In the old days some of us considered dark skin very attractive,” said my sometime friend at the Club. I gave him what Bertie Wooster might describe as my half-hyena laugh. We were sitting at the Club Bar exchanging light banter. Being a long-term member, he was upholding the tradition of being the club bore. “Do you know how the Tommies, as we referred to the British soldiers back then described people like you?” I tried my intensely irritated hyena laugh. It only spurred him on. “Blacker the blackberry, sweeter the taste!” And he slapped his thigh failing to find mine close enough for comfort. “Why do you say people like me?” I asked falling into the trap.
“Ah, I heard that you were one of them,” he said pointing to the row of bottles behind the Barman’s head. All I could see were bottles of Scotch. “You are from North Malabar, aren’t you?” he named the prominent towns in the area. “Yes, certainly, my mother’s family came from what used to be a British cantonment town, my father’s family, from the other one. They were all highly educated professionals. My paternal grandmother was a famous writer in Malayalam.” I had an idea where this conversation was leading. I was getting ready for the put-down.
“I’ll tell you a story about my grandmother. She belonged to a well-known Tharawad (or matrilineal Kerala household)” said the club bore. When I was studying to be a doctor at Madras, I had a number of African student friends. I would take them to my grandmother’s house during our vacations. It may have been an imposition to her but she never said so in front of my African friends.” “The moment they left I noticed that she would take great precautions to wipe the stain of their visit. She would wash the steps of the household with milk.

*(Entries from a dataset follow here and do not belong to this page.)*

Simulation summary

r²SCAN gives KBiO2 (space group C2/c, no. 15) a pressure dependence of the mean index of refraction d⟨n⟩/dP of 31.05 10⁻³ per GPa, a highest photoelastic stress coefficient of 39.84 per TPa, a largest longitudinal-mode acousto-optic figure of merit of 65.88 10⁻¹⁵ s³/kg and a max. Brillouin FOM (n⁷p²/ρv) of 645.9 10⁻⁹ m² s/kg.
HSE predicts that LiTaIrAl (space group F-43m, no. 216) has a calculated E_gap of 1.06 eV.
derived from AMSET without the carriers' screening of phonons (r2SCAN's bands fitted to HSE06's, with spin-orbit coupling), and from the phonons' Boltzmann equation (r2SCAN+rVV10) gives PbHfSe3 (space group Pnma) (temperature: 300) a ZT_max (n-type, T = 600 K, κph scaled from 300 K) of 0.87.
r2SCAN+U predicts that W7O18(PO4)2 (space group P321, no. 150) has a ρ of 5.53 g/cm^3 and an E_hull (compound itself excluded from the hull) of 54 meV/atom.
r²SCAN predicts that Al2B3 (space group P-31m, no. 162) has a calculated E_gap of 0.00 eV.
r²SCAN gives a (01-12)-oriented ZnHfO3 surface (space group R-3c, no. 167) a surface formation energy of 1.33 J m⁻².
r²SCAN gives ScTi3N4 (space group Pm-3m, no. 221) (spin-orbit: if heavy) a phonon-limited resistivity at 300 K along the most conductive direction (r2SCAN, with any spin-orbit correction) of 18.77 micro-ohm cm, a resistivity along the most resistive direction divided by that along the least resistive (r²SCAN, any spin-orbit correction included) of 1.00, a phonon contribution to the resistivity at 77 K from Ziman's formula with the r2SCAN functional and any spin-orbit coupling (SOC) correction of 1.52 micro-ohm cm, a phonon-limited TCR at 300 K (r2SCAN, including any SOC correction) of 0.433 % per K, a Drude momentum relaxation time of electrons at 300 K in r2SCAN, with any spin-orbit coupling correction included of 5.6 fs and a r2SCAN plasma energy including any spin-orbit correction of 6.79 eV.
HSEsol predicts that LiBiS2 (space group Fd-3m) has a clamped-ion dielectric permittivity ε(∞) of 8.70, a lowest zone-center optical phonon frequency of 41 cm^-1, a max. Gamma-point phonon frequency (incl. LO/TO splitting) of 318 cm^-1 and an average polar-mode frequency ⟨ω⟩ of 72 cm^-1.
r2SCAN, from the optical spectrum gives Na5Ge3 (space group P6_3/mcm, no. 193) a free-carrier plasma frequency ωp of 3.17 eV.
r2SCANh gives ZnBe(CN2)2 (space group I-42d, no. 122) (remark: without LO-TO splitting) a maximum zone-center phonon frequency (no LO-TO splitting) of 2315 cm^-1.
r²SCAN predicts that Y3MgAs3Te (space group I-43m, no. 217) has a cell volume per atom of 25.2 Å^3/atom.
Boltzmann equation in r2SCAN+U gives Ni2FeF6 (space group Pbcn, no. 60) (remark: without scattering by spins) a κL,max/κL,min at 300 K from the r²SCAN+U phonon BTE of 1.33, a lowest directional κL at 300 K (r2SCAN+U, phonon BTE) of 4.17 W/m·K and an average lattice thermal conductivity at 300 K (r2SCAN+U) of 5.10 W/m·K.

Pure fresh cow’s milk that she poured down herself.” There was a moment of silence on both sides. How could our fears about other races and peoples be so entrenched as to manifest itself in such obscene acts of purification? And then the club bore revealed the true meaning behind the story. “If you had come to my house, my grandmother would have done the same. To her you would always be a Thiya, traditionally the toddy-tappers of North Malabar—a low caste person.” Now that we are once again obsessed with questions of purity, I can only ask, paraphrasing Shakespeare: Would all the cows’ milk of Hindustan cleanse the dark blot of caste from our minds?